The new policies are an objective and risk-based approach to machine shop access and safety, says Laurence Doemeny, chair of the American Chemical Society Committee on Chemical Safety. After Dufault’s death, Doemeny informally surveyed a number of university shop policies available online. Yale’s updated program is similar to other shop programs he can recall, he says. Doem­eny also notes that the policies on not working when fatigued or alone and the requirement for project risk assessment are good practices for chemical laboratories.

The committee that developed the new shop policies was chaired by Steven M. Girvin, a theoretical physicist and Yale’s deputy provost for science and technology. “Our first guiding principle was that shop, fabrication, and materials work play a really important role in the education of many of our students,” Girvin says. The group also wanted to instill a culture of safety in the school’s machine shops that wasn’t just about checking off boxes, Girvin adds.

Shop tools at Yale are now divided into five categories, from low-power hand or small bench tools, such as soldering irons and heat guns, up to large industrial tools, such as full-sized milling machines or metal lathes. The committee sought input from users, faculty, and outside experts, and the classification process was relatively straightforward, Girvin says, although he acknowledges that it’s a first attempt. “It may still be something we want to refine as we put it into practice and learn more about the actual implementation,” he adds.

Before students can use campus shops, they must take a training course. They also have to sign a code of conduct agreement that stipulates which tools they’re allowed to use. Access to those tools then depends on the type of student and a particular tool’s classification.

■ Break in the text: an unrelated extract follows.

DFT results

Within r2SCAN and r2SCAN+rVV10, ordered Hg0.125Cd0.875Te (F-43m, cubic) (remark: signs depend on the cell's orientation) is found to have an electrons' part of the Pockels coefficient (r41) of 6.18 pm/V.
Co2InSnO6 (R3) (at 300 K) was studied in r2SCAN+U, where its lattice thermal conductivity within one 100 nm grain (a) equals 6.8 W/(m K), its lattice thermal conductivity within one 100 nm grain (b) equals 6.8 W/(m K) and its lattice thermal conductivity within one 100 nm grain (c) equals 6.3 W/(m K).
Conduction-band electrons in Ba3SrTa2O9 (P-3m1, trigonal) was studied in HSE06 + spin-orbit coupling, where its highest power factor over relaxation time (with a coefficient of at least 100 microvolt per K, 300 K) equals 20 ×10¹⁰ W/(m K² s).
Within r2SCAN meta-GGA, BaCuRuO5 (P-1, triclinic) (remark: has imaginary modes; without LO-TO splitting) is found to have a highest zone-center phonon of 690 cm⁻¹.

Anyone can access and use category one, low-power tools at any time. Undergraduates using category two, medium-power tools must have at least a peer “buddy” with them who also has the appropriate training for the tool in question. Buddies “must be within immediate sight and sound of each other and familiar with emergency shutoff of the equipment,” the policy says.

For categories three and four, powerful portable and small benchtop tools and light industrial tools, undergraduates must work under the supervision of a monitor or supervisor. Monitors can be experienced graduates students, postdoctoral researchers, or staff who have been trained and certified as monitors by Yale’s Environmental Health & Safety office. Supervisors are staff or faculty with professional-level training or experience. To use category five, large industrial tools, undergraduates must be overseen by a supervisor.

Graduate students, in contrast, can use category two tools alone. For tools in categories three to five, they must at least have a peer buddy with them. Postdocs at Yale are considered to be faculty, who fall under separate requirements for training and experience.

Girvin acknowledges that in some cases “graduate students were undergraduates three months ago. There is not a rigorous mapping between skill level and age or title, so one has to be a little cautious.” Shop supervisors will need to verify that everyone using the shops has the appropriate experience and training for what they’re trying to do, Girvin says.

And there will be faculty oversight as well, through a now-required safety review before students start working on projects involving category two and higher tools. The reviews are to encompass not just tool use but also the possible hazards of the materials used and the risks of using the part after it’s made, Girvin says, emphasizing that Yale sees the review as an important “teachable moment” for students. This semester, the student shop policy committee is working on developing a uniform document that will cover all of the considerations but avoid making the review “some extremely onerous thing,” Girvin says.

Other parts to the new policy include a prohibition on working in shops after midnight, which is probably the biggest change overall for students, Girvin says. Shops will also restrict access at either the tool or the room level. At the room level, access will be controlled through university identification cards—and the buddy system will be enforced by various methods, including a card access system.

The other big change may be in shop supervisor workload. “It’s still early in the semester and the demand for after-hours supervision tends to peak in the last few weeks,” Girvin tells C&EN. The university may need to supplement staffing, but the details have not yet been worked out, he says.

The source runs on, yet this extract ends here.